On March 5, 2024, the Company and Cantor Fitzgerald & Co. ("Cantor") entered into a fee modification agreement (the "Cantor Fee Modification Agreement"), pursuant to which, among other things, Cantor agreed to accept, in lieu of payment of deferred underwriting commissions in an aggregate amount of $8,700,000 in cash (the "Cantor Deferred Fee") at the closing of the Company's initial business combination, either, in the Company's sole discretion, (1) a certain number of shares of the publicly traded common equity securities of the resulting public entity following the Company's initial business combination (the "New Common Stock") equal to the greater of (a) 290,000 and (b) the quotient obtained by dividing (x) $2,900,000 by (y) the VWAP (as defined in the Cantor Fee Modification Agreement) of the New Common Stock over the three trading days immediately preceding the date of the initial filing of the re - sale registration statement on Form S - 1 or F - 1 (or any successor form, as applicable) to register the re - sale of such securities (the "Cantor Fee Shares"), or (2) a non - refundable cash fee of $2,900,000. The Company's obligations to pay the remaining portion of the deferred Cantor Deferred Fee that would otherwise be payable to Cantor in the amount of $5,800,000 was forfeited by Cantor.

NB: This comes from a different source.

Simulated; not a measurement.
{"formula": "MgCdSn2P4", "space_group": "I-4", "property": "piezoelectric response", "method": {"name": "r²SCAN+rVV10, from the Berry phases and stresses of strained cells, the Born charges and the vibrations at Γ, at 0 K, with the response to a field in r²SCAN", "program": "dft", "known_error": "In our tests of r²SCAN on three crystals like wurtzite, d₃₃ was 2 to 20% from the measured one, and a soft crystal's coefficients, or those whose electrons' and atoms' parts largely cancel, can be much further off."}, "notes": ["The coefficients are the independent ones of one domain, in Voigt's notation, with x along a and y in the plane of a and b. e is for a held strain, and d for a free crystal.", "The values leave out spin–orbit coupling.", "The remaining notes are on the crystal's structure and ground state.", "The gap in r²SCAN+rVV10 is typically 20 to 30% too narrow, by our tests."], "caution": "Some of these results are doubtful; see the notes after them.", "structure": {"cell": {"a": 5.9, "c": 11.491}, "sites": [["Mg", "2a", 0, 0, 0], ["Cd", "2c", 0, 0.5, 0.25], ["Sn", "2b", 0, 0, 0.5], ["Sn", "2d", 0, 0.5, 0.75], ["P", "8g", 0.2447, 0.2529, 0.6236]], "relaxed_in": "r²SCAN+rVV10", "starting_structure": "a calculated one from the Open Quantum Materials Database"}, "values": {"largest_longitudinal_e_C_per_m2": 0.14, "largest_longitudinal_d_pC_per_N": 1.8, "largest_shear_d_pC_per_N": 3.2, "size_of_hydrostatic_d_pC_per_N": 0.0, "largest_longitudinal_g_mV_m_per_N": 17.2, "largest_thickness_coupling_k2_percent": 0.2, "largest_shear_thickness_coupling_k2_percent": 0.4, "largest_clamped_film_e31f_C_per_m2": 0.13, "largest_harvesting_figure_GPa": 0.2, "e_C_per_m2": {"e14": 0.13, "e15": 0.02, "e31": 0.03, "e36": 0.11}, "d_pC_per_N": {"d14": 3.1, "d15": 0.5, "d31": 0.7, "d36": 2.7}, "elastic_constants_GPa": {"C11": 91.9, "C12": 52.5, "C13": 54.1, "C33": 88.9, "C44": 41.4, "C66": 39.4, "C16": -0.5}}, "ground_state": {"method": "r²SCAN+rVV10", "program": "dft", "energy_above_hull_meV_per_atom": 0, "magnetic_order": "none"}, "notes_on_the_results": {"notes": ["The longitudinal e is largest in size along (x, y, z) = (0.63, 0.52, 0.58), at +0.14 C/m². Of that, −0.70 comes from the electrons with the atoms held, and +0.84 from the atoms' shifts.", "A plate's most nearly longitudinal thickness vibration has a coupling k² of up to 0.2%, with the plate's normal along (x, y, z) = (0.64, 0.51, 0.57). Along it, the static permittivity with the cell held is 11.7, and the stiffness against stretching is 120 GPa. A shear thickness vibration's k² is up to 0.4%, with the normal along (x, y, z) = (0.76, 0.65, 0.00).", "In a film that its substrate holds in the plane, the transverse coefficient e₃₁,f, which is the charge on its faces for a stretch in the plane, is up to 0.13 C/m² in size, with the film's normal along (x, y, z) = (0.04, 1.00, 0.08). The harvesting figure e₃₁,f²/ε is up to 0.2 GPa, with the normal along (x, y, z) = (0.04, 1.00, 0.08), where the film's relative permittivity is 11.6.", "In size, the largest longitudinal d is 1.8 pC/N, along (x, y, z) = (0.65, 0.50, 0.58). The largest voltage coefficient g of a plate with electrodes on its faces, which is d over the free crystal's permittivity, both along its normal, is 17.2 mV m/N, along (x, y, z) = (0.65, 0.50, 0.57). The largest shear coefficient of any cut is 3.2 pC/N in size, with the field along (x, y, z) = (0.08, 1.00, 0.00), and the shear in the plane normal to the field. The crystal isn't polar, so an equal pressure on all sides gives no polarisation.", "The electrons' and the atoms' parts largely cancel, so e and the figures that follow from it are rough."]}, "run_times": {"this_property": ["r²SCAN+rVV10 finite-difference Γ-point phonons with their ground state (8 atoms, 128 k-points): 5.4 min on 16 vCPUs (AMD EPYC).", "r²SCAN DFPT permittivity and Born charges with their ground state (8 atoms, 128 k-points, 720-point k-mesh for the field's response in a reduced basis): 6.8 min on 16 vCPUs (AMD EPYC).", "r²SCAN+rVV10 single point with Berry-phase polarisation, 3 runs (8 atoms, 6×6×6 k-mesh): 45 to 54 s each on 4 vCPUs (AMD EPYC), summing to 2.5 min.", "r²SCAN+rVV10 single point with Berry-phase polarisation, 2 runs (8 atoms, 6×6×6 k-mesh): 36 to 49 s each on 16 vCPUs (AMD EPYC).", "Together these used 3.8 vCPU-hours."]}}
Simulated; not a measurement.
{"formula": "BiCuRuO5", "space_group": "C2/c", "property": "orbital make-up of the electronic states", "method": {"name": "r²SCAN+U (U = 3 eV on Cu), with Löwdin's projections of the states", "program": "our DFT code", "known_error": "In our tests on eleven compounds of Cr to Ni, VASP's U, which acts on other orbitals than our DFT code's, gave the d states 1 to 9 points more of the valence edge, in one made the lowest empty state another band's, and moved the d states' centre up by up to 0.4 eV and the anion's p down by up to 0.6 in the five where those were compared, while another choice of orbitals often changes a share by 10 to 60% of itself."}, "notes": ["Our DFT code projects the states on free atoms' orbitals, made orthogonal by Löwdin's method, and our own script averages over energy, so counts and shares are approximate.", "A shell's centre is the mean energy of the middle 80% of its filled states, over all its element's atoms, and its marks are the means around their 10% and 90% points. Its count includes its share of the bonds, so a formally empty shell has one too.", "What a shell has below the lowest energy that is counted, as in the 2s bands of N, O and F, is left out, so its count can be short.", "Energies are from the valence-band top, and states are counted down to −12 eV, or −17 for Bi 6s. A shell may have gaps between its marks, so its centre is a mean and needn't be a level. Weight in a distant band can pull a mark far out, and the centre too.", "The U lowers the filled states of the shell that it acts on and raises the empty ones, so these figures depend on its size.", "The shares of the highest filled and the lowest empty state are means over any states that are degenerate with them. Those within 0.3 eV can differ, since a flatter band nearby can outweigh that state.", "The rest of the states lies in shells that aren't named, such as most elements' outer s, or in no orbital, as between the atoms. Most metals' empty p shells aren't projected on, so their neighbours' counts and shares take in part of that weight.", "These states are calculated without spin–orbit coupling, which would split Bi 6p.", "The remaining notes are on the crystal's structure and ground state.", "r²SCAN+U puts Cu's and Ag's filled d levels too high, so such a compound's gap is typically 0.8 to 1.5 eV too narrow, and can close."], "caution": "The crystal's structure or ground state is in some doubt; see the notes after the results.", "structure": {"cell": {"a": 6.931, "b": 9.397, "c": 7.292, "beta": 117.13}, "sites": [["Bi", "4e", 0, 0.0521, 0.25], ["Cu", "4e", 0, 0.4429, 0.25], ["Ru", "4c", 0.25, 0.25, 0], ["O", "4e", 0, 0.8223, 0.25], ["O", "8f", 0.0665, 0.2981, 0.0986], ["O", "8f", 0.2298, 0.0446, 0.081]], "relaxed_in": "r²SCAN+U (U = 3 eV on Cu)", "starting_structure": "a calculated one from the Alexandria database"}, "values": {"filled_shells": {"Bi 6s": {"electrons_per_atom": 1.8, "centre_eV": -9.25, "lower_mark_eV": -10.7, "upper_mark_eV": -2.6}, "Bi 6p": {"electrons_per_atom": 1.3, "centre_eV": -4.26, "lower_mark_eV": -6.6, "upper_mark_eV": -0.9}, "Cu 3d": {"electrons_per_atom": 9.5, "centre_eV": -1.98, "lower_mark_eV": -4.5, "upper_mark_eV": -0.5}, "Ru 4d": {"electrons_per_atom": 5.6, "centre_eV": -4.21, "lower_mark_eV": -7.1, "upper_mark_eV": -0.5}, "O 2p": {"electrons_per_atom": 4.9, "centre_eV": -3.93, "lower_mark_eV": -6.7, "upper_mark_eV": -1.2}}, "shares_within_0.3_eV_of_the_valence_band_top_percent": {"O 2p": 38, "Cu 3d": 28, "Ru 4d": 26, "Bi 6p": 4, "Bi 6s": 1, "the rest": 3}, "shares_within_0.3_eV_of_the_conduction_band_bottom_percent": {"Ru 4d": 45, "O 2p": 41, "Cu 3d": 6, "Bi 6p": 3, "Bi 6s": 1, "the rest": 3}, "shares_of_the_highest_filled_state_percent": {"O 2p": 41, "Cu 3d": 38, "Ru 4d": 16, "Bi 6p": 3, "the rest": 2}, "shares_of_the_lowest_empty_state_percent": {"Ru 4d": 49, "O 2p": 39, "Cu 3d": 5, "Bi 6p": 4, "the rest": 4}}, "ground_state": {"method": "r²SCAN+U", "program": "our DFT code", "energy_above_hull_meV_per_atom": 123, "magnetic_order": "none"}, "notes_on_the_results": {"notes": ["The remaining notes are on the crystal's structure and ground state.", "Started from a learned potential's guess instead, DFT relaxes the crystal into another form, with space group Cm and 12.16 Å³ per atom, which is 99 meV per atom lower, and which the energy above the hull doesn't count."]}, "run_times": {"this_property": ["Our DFT code, r²SCAN+U single point with density of states (16 atoms, 180 k-points, 1,089-point k-mesh for the density of states): 41 s on 16 vCPUs (AMD EPYC)."]}}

Also on March 5, 2024, the Company and Roth Capital Partners LLC ("Roth") entered into a fee modification agreement (the "Roth Fee Modification Agreement" and, together with the Cantor Fee Modification Agreement, the "Fee Modification Agreements"), pursuant to which, among other things, Roth agreed to accept, in lieu of payment of an aggregate cash amount of $300,000 (the "Roth Fee") in cash at the closing of the Company's initial business combination, either, in the Company's sole discretion, (1) a certain

number of shares of New Common Stock equal to the greater of (a) 10,000 and (b) the quotient obtained by dividing (x) $100,000 by (y) the VWAP (as defined in the Roth Fee Modification Agreement) of the New Common Stock over the three trading days immediately preceding the date of the initial filing of the re - sale registration statement on Form S - 1 or F - 1 (or any successor form, as applicable) to register the re - sale of such securities (the "Roth Fee Shares"), or (2) a non - refundable cash fee of $100,000. The Company's obligations to pay the remaining portion of the Roth Fee that would otherwise be payable to Roth in the amount of $200,000 was forfeited by Roth.

In addition to the Company's obligation to deliver, at its election in lieu of the non - refundable cash fees described above, the Cantor Fee Shares to Cantor and the Roth Fee Shares to Roth, free and clear of specified restrictions, the terms of the Fee Modification Agreements also include registration rights obligations on the part of the Company, which include obligations to use its best efforts to file a resale registration statement covering the Cantor Fee Shares and the Roth Fee Shares and to maintain the effectiveness thereof while Cantor continues to hold any Cantor Fee Shares or Roth continues to hold any Roth Fee Shares, in each case in accordance with the terms of the applicable Fee Modification Agreement.